Exercise description
Using the records below, output the stretch that opens with the line containing "Ga 0 2.131 2.502" and closes with the line containing "S 0 2.131 13.675", exactly and including both lines, with nothing more.

Top of Records provided

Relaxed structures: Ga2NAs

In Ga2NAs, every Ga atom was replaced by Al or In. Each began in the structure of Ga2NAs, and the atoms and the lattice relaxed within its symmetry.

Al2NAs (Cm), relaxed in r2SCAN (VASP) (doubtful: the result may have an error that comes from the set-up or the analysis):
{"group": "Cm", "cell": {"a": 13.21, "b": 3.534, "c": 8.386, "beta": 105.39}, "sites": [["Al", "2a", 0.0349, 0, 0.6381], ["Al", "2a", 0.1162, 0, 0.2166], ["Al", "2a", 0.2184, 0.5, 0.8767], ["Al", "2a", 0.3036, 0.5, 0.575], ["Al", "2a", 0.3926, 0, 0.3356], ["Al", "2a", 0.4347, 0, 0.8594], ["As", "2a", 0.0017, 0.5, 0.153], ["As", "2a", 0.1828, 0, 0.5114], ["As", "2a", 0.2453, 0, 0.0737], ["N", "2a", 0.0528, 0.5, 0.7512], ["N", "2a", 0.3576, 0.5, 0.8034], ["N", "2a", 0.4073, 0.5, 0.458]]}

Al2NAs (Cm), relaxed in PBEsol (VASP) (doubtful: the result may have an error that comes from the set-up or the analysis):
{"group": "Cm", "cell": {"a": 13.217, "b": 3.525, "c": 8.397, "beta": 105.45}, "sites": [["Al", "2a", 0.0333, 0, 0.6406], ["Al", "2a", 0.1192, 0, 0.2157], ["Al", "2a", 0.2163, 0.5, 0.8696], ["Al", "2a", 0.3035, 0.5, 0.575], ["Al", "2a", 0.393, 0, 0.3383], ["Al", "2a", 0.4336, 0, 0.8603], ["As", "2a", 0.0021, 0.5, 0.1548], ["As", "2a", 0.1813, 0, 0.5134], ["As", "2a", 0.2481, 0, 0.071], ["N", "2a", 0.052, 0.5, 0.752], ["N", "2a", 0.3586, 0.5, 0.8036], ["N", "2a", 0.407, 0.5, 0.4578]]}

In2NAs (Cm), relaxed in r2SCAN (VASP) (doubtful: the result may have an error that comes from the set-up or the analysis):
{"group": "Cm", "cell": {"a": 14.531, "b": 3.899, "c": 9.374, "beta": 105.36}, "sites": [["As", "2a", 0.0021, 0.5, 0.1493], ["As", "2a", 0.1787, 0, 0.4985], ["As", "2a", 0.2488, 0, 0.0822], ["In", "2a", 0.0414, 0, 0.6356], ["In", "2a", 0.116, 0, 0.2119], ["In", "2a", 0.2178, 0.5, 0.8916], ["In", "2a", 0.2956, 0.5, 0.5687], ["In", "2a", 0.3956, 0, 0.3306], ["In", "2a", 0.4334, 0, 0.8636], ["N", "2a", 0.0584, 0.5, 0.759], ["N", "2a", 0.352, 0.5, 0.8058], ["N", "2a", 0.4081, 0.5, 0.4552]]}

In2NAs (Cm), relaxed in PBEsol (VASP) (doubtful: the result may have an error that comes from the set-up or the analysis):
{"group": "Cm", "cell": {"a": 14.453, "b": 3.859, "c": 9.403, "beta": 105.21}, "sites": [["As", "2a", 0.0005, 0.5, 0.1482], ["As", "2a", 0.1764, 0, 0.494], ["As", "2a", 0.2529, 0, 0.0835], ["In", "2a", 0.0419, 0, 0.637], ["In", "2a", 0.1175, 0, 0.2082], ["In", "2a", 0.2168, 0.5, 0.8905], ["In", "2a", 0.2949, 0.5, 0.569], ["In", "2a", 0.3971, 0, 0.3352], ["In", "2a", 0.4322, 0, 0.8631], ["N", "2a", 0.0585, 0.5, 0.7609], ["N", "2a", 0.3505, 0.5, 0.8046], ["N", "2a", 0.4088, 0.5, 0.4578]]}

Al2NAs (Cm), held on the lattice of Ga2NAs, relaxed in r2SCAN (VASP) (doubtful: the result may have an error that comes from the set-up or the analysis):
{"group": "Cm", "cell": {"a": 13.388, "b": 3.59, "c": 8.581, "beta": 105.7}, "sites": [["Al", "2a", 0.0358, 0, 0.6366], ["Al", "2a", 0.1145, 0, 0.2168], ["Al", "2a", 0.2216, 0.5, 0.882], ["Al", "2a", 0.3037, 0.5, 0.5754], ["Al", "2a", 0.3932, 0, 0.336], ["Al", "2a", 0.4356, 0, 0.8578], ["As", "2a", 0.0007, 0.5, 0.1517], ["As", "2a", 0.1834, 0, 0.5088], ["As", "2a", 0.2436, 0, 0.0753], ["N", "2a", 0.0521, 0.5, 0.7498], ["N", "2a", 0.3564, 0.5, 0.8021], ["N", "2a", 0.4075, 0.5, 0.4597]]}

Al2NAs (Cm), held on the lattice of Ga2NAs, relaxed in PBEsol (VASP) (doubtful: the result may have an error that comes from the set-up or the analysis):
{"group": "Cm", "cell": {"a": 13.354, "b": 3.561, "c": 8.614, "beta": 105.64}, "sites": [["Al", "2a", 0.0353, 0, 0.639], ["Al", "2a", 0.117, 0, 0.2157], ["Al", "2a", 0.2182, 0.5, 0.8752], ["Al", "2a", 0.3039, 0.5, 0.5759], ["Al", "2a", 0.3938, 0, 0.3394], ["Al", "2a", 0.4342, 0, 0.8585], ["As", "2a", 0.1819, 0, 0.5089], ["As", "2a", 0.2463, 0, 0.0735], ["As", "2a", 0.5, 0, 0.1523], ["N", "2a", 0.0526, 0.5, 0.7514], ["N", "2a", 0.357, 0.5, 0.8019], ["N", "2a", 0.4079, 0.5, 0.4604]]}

Bottom of Records provided
Top of Records provided

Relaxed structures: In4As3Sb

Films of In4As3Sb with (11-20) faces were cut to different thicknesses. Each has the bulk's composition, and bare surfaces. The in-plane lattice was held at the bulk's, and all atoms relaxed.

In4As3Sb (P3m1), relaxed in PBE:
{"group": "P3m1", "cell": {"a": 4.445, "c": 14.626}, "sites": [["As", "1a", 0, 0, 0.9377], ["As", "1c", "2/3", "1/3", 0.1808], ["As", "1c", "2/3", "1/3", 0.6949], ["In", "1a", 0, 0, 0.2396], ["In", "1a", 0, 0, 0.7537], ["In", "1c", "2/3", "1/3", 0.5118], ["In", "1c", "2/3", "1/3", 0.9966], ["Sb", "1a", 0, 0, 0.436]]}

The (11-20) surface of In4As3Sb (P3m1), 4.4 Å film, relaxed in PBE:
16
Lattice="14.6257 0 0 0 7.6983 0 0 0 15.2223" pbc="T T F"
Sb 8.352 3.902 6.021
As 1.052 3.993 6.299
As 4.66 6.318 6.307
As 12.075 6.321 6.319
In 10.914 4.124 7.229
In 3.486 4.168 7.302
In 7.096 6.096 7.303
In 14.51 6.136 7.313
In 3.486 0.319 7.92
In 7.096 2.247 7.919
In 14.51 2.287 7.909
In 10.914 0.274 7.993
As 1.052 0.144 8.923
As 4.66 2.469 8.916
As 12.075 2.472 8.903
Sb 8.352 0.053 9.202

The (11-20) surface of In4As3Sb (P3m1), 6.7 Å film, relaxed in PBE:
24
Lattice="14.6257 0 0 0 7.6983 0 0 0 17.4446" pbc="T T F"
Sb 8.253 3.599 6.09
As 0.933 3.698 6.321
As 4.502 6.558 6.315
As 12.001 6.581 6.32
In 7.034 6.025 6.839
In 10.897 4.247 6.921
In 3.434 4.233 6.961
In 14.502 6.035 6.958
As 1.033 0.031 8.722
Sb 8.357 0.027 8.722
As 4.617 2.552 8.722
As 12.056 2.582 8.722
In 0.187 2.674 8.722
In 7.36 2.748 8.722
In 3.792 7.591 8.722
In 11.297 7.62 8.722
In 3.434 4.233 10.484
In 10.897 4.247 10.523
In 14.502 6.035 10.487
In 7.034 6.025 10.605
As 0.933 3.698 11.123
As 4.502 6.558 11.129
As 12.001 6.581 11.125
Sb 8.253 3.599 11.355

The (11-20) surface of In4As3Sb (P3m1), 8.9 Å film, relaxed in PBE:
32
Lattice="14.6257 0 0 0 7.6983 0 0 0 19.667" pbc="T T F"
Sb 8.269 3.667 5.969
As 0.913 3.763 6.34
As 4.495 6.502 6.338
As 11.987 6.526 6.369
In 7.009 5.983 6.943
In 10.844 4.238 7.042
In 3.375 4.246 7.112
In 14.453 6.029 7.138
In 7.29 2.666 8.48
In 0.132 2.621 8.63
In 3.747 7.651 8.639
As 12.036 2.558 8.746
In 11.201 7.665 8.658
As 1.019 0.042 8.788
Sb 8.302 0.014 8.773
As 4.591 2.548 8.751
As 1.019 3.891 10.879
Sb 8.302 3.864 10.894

Bottom of Records provided
Top of Records provided

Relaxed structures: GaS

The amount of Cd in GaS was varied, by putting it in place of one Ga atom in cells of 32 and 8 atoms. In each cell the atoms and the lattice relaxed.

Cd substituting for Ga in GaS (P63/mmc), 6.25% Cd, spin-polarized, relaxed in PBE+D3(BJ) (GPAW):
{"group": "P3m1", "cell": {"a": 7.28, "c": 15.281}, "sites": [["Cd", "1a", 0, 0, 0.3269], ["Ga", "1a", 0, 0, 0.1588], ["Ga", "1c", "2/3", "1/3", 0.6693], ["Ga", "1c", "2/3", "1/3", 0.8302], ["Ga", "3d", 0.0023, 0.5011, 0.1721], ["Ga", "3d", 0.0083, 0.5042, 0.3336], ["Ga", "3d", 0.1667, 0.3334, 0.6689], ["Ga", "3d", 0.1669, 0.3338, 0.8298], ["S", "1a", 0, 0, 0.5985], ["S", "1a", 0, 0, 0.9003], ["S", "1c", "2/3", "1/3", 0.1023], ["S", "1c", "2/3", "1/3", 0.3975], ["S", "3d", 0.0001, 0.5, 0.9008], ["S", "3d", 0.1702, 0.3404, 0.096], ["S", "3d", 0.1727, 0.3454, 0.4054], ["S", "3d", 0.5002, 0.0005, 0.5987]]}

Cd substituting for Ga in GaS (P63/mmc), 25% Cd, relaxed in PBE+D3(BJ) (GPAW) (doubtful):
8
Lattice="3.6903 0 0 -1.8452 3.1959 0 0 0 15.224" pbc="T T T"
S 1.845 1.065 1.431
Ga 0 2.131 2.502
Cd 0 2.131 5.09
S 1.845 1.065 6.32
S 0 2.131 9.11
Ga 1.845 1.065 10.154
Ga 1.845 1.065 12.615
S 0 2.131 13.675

Bottom of Records provided

Written response
Ga 0 2.131 2.502
Cd 0 2.131 5.09
S 1.845 1.065 6.32
S 0 2.131 9.11
Ga 1.845 1.065 10.154
Ga 1.845 1.065 12.615
S 0 2.131 13.675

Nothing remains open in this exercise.